The two remaining lectures delivered to the Philadelphia Section during 1928- 1932 dealt with curriculum and history/number theory. We already noted that Arnold Dresden had been hired by Swarthmore College in 1927 to fashion that school’s honors course in mathematics for juniors and seniors. At the 1931 meeting at Lehigh he discussed the results of his endeavor. Minutes from that meeting record only that Dresden gave “an account of the way in which this plan [for honors work] is realized, particularly in mathematics and the natural sciences.” Fortunately a note from the May 1927 issue of the Monthly supplies more details about the program:

The honors program that Dresden designed required students to complete four seminars in mathematics and two seminars in each of two minors.

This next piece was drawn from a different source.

Simulation summary

At the r2SCAN+U+rVV10 level, Tl23Cu7AuTcBr48 (P-1) (remark: the magnetic order is undecided) shows a net spin moment of 0.03 μB per atom. At the DFT-PBEsol level, Ba5Pt2Ga2O5 (I4/mmm) shows a shear modulus G of 39 GPa and an E of 103 GPa. According to DFT-r2SCAN, Cd5In2Sn5O18 (P21/m) has a shear modulus G of 77 GPa and an E of 203 GPa. At the DFT-r2SCAN level, Gd2MgO2Se2 (R-3m) shows a mean atomic volume of 18.7 A^3/atom. According to r2SCAN+U, Cu3Ta4O12 (Im-3) (remark: the magnetic order is undecided) has a net spin moment of 0.05 μB per atom. According to r2SCAN+rVV10, NaLiSiB3 (P-3m1) has a net spin moment of 0.00 μB per atom. At the a learned potential, on slabs that it relaxed and DFT didn't level, Hf3TeSe (I4mm) shows an area-weighted surface energy of the Wulff shape (MLIP-relaxed slabs, no DFT relaxation) of 0.59 J m-2, a relative area of the predominant {hkl} family on the equilibrium crystal shape (ECS), from MLIP-optimized slabs without DFT reoptimization of 71 %, a flatness of the Wulff construction from slabs optimized with a machine-learned interatomic potential and not with DFT of 4.88, an elongation of the equilibrium crystal shape from slabs relaxed with a machine-learned potential rather than DFT of 1 and an ECS sphericity from MLFF-relaxed slabs without DFT relaxation of 0.62. According to r2SCAN+rVV10, SbS (P21/c) has a shear modulus G of 6 GPa and an E of 15 GPa.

That was the student’s whole course load during the last two years. External examiners conducted examinations in honors. That is still the case today, although parts of the system have been drastically revised; external examiners are still an integral part of the program, however.

One of the founders of the Philadelphia Section, Howard Mitchell, spoke to the section on three separate occasions. We have already described his talks at the organizational meeting in 1926 and the 1929 meeting at his home institution, Penn. He also presented the very last talk in the five-year period under discussion, “The life and work of Ramanujan”. As Perry Caris wrote in his official report from the 1932 meeting at Swarthmore College, “The title ... sufficiently indicates the nature of the paper.” This was not the last time our section would be treated to a talk about the fascinating story of Ramanujan and his phenomenal discoveries in number theory, as Nathan Fine lectured on this same subject in 1952 based on material unavailable to Mitchell at the time. In 1990 George Andrews also spoke about Ramanujan’s mathematics at a student conference held at Moravian College. All three Ramanujan speakers – Mitchell, Fine, and Andrews – were associated with the University of Pennsylvania, the first two as faculty members and the last as a doctoral student. Both Fine and Andrews ended up at Penn State.

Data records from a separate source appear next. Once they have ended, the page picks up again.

ScTaO4 (I-4m2) by DFT (r2SCAN) -> mass density 6.10 g/cm3, cohesive energy Ec 7.34 eV/atom
LaPdSi (No. 198) by DFT (PBEsol) -> mass density 6.91 g/cm3, total DOS at the Fermi energy 0.56 per eV per atom
MgCdSn2P4 (No. 121) by DFT (r2SCAN) -> mass density 4.11 g/cm3, signed distance to the hull of all other phases (positive above) 20 meV atom⁻¹, cohesive energy Ec 3.13 eV/atom
LiGe (Cmcm) by DFT (r2SCAN) -> mass density 3.88 g/cm3, cohesive energy Ec 2.97 eV/atom, total DOS at the Fermi energy 0.205 per eV per atom; vs observed: LiGe (I41/a): density 3.75 g/cm³
Cu2TeSe (No. 99) by DFT (PBEsol) -> mass density 7.04 g/cm3, total DOS at the Fermi energy 0.61 per eV per atom
Ni2HfTe2 (No. 164) by r²SCAN+rVV10 -> mass density 8.49 g/cm3, signed distance to the hull of all other phases (positive above) 95 meV atom⁻¹, cohesive energy Ec 4.80 eV/atom, total DOS at the Fermi energy 0.18 per eV per atom
Mg2Co5SiB2 (No. 127) by DFT (r2SCAN) -> mass density 6.42 g/cm3, signed distance to the hull of all other phases (positive above) -42 meV atom⁻¹, cohesive energy Ec 4.69 eV/atom, total DOS at the Fermi energy 0.22 per eV per atom
BaPd2Ge (P63/mmc) by DFT (r2SCAN) -> mass density 7.46 g/cm3, signed distance to the hull of all other phases (positive above) 59 meV atom⁻¹, cohesive energy Ec 4.20 eV/atom, total DOS at the Fermi energy 0.55 per eV per atom
Ti2V2AlC2N (No. 194) by DFT (r2SCAN) -> mass density 5.02 g/cm3, cohesive energy Ec 6.34 eV/atom, total DOS at the Fermi energy 0.193 per eV per atom
ε-NiIn (P6/mmm) by r²SCAN+rVV10 -> mass density 8.57 g/cm3, signed distance to the hull of all other phases (positive above) -25 meV atom⁻¹, cohesive energy Ec 4.00 eV/atom, total DOS at the Fermi energy 0.41 per eV per atom
LiHfPd2 (No. 225) by DFT (r2SCAN) -> mass density 10.36 g/cm3, signed distance to the hull of all other phases (positive above) 41 meV atom⁻¹, cohesive energy Ec 4.64 eV/atom, total DOS at the Fermi energy 0.60 per eV per atom
ScIn2Te3 (P-3m1) by DFT (r2SCAN) -> mass density 5.94 g/cm3, signed distance to the hull of all other phases (positive above) 79 meV atom⁻¹, cohesive energy Ec 3.37 eV/atom, total DOS at the Fermi energy 0.34 per eV per atom
Re2CuAl2 (No. 139) by r²SCAN+rVV10 -> mass density 11.91 g/cm3, signed distance to the hull of all other phases (positive above) 24 meV atom⁻¹, cohesive energy Ec 5.80 eV/atom, total DOS at the Fermi energy 0.35 per eV per atom
bromargyrite (AgBr) by DFT (r2SCAN) -> mass density 6.44 g/cm3, signed distance to the hull of all other phases (positive above) -49 meV atom⁻¹; vs observed: density 6.48 g/cm³ (298 K)
Li2AuSb (No. 194) by r²SCAN+rVV10 -> mass density 7.02 g/cm3, signed distance to the hull of all other phases (positive above) 17 meV atom⁻¹, cohesive energy Ec 3.01 eV/atom, total DOS at the Fermi energy 0.06 per eV per atom
Rb2SiTe3 (No. 2) by r²SCAN+rVV10 -> mass density 4.02 g/cm3, cohesive energy Ec 3.12 eV/atom
Bi2Br3Cl3 (No. 162) by r²SCAN+rVV10 -> mass density 4.80 g/cm3, signed distance to the hull of all other phases (positive above) 14 meV atom⁻¹, cohesive energy Ec 2.69 eV/atom
Ba2TeO5 (No. 15) by DFT (r2SCAN) -> mass density 6.27 g/cm3, signed distance to the hull of all other phases (positive above) 38 meV atom⁻¹, cohesive energy Ec 4.83 eV/atom
OsBe2Si (F-43m) by hybrid DFT (HSE06) -> mass density 9.05 g/cm3
SrCu4Se4 (No. 166) by DFT (r2SCAN) -> mass density 5.49 g/cm3, signed distance to the hull of all other phases (positive above) 102 meV atom⁻¹, cohesive energy Ec 3.63 eV/atom, total DOS at the Fermi energy 0.60 per eV per atom
NaMn2SbSe (I4mm) by r²SCAN+rVV10 -> mass density 4.49 g/cm3, signed distance to the hull of all other phases (positive above) 73 meV atom⁻¹, cohesive energy Ec 3.32 eV/atom
Th3Pd2 (No. 148) by DFT (r2SCAN) -> mass density 11.64 g/cm3, signed distance to the hull of all other phases (positive above) 47 meV atom⁻¹, cohesive energy Ec 5.77 eV/atom, total DOS at the Fermi energy 0.95 per eV per atom
In2TeSe2 (I41md) by r²SCAN+rVV10 -> mass density 5.05 g/cm3, signed distance to the hull of all other phases (positive above) 7 meV atom⁻¹, cohesive energy Ec 3.22 eV/atom
HfZrO4 (No. 119) by DFT (r2SCAN) -> mass density 6.51 g/cm3, signed distance to the hull of all other phases (positive above) 41 meV atom⁻¹, cohesive energy Ec 7.63 eV/atom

The discussion in the preceding paragraph raises the question, “Who has delivered the most talks to the section?” Of those who accepted invitations to lecture during the period of establishment, Marguerite Lehr delivered the most, one per decade: 1931, 1944, 1954, and 1963. James Shohat comes next, having delivered all three of his talks in one decade: 1930, 1934, and 1939. Overall, Lehigh University’s Albert Wilansky gave the most lectures, five. In addition to Lehr, four other mathematicians spoke to the section on four different occasions: Cletus Oakley from Haverford College, and Hans Rademacher, Isaac Schoenberg, and Herb Wilf from the University of Pennsylvania.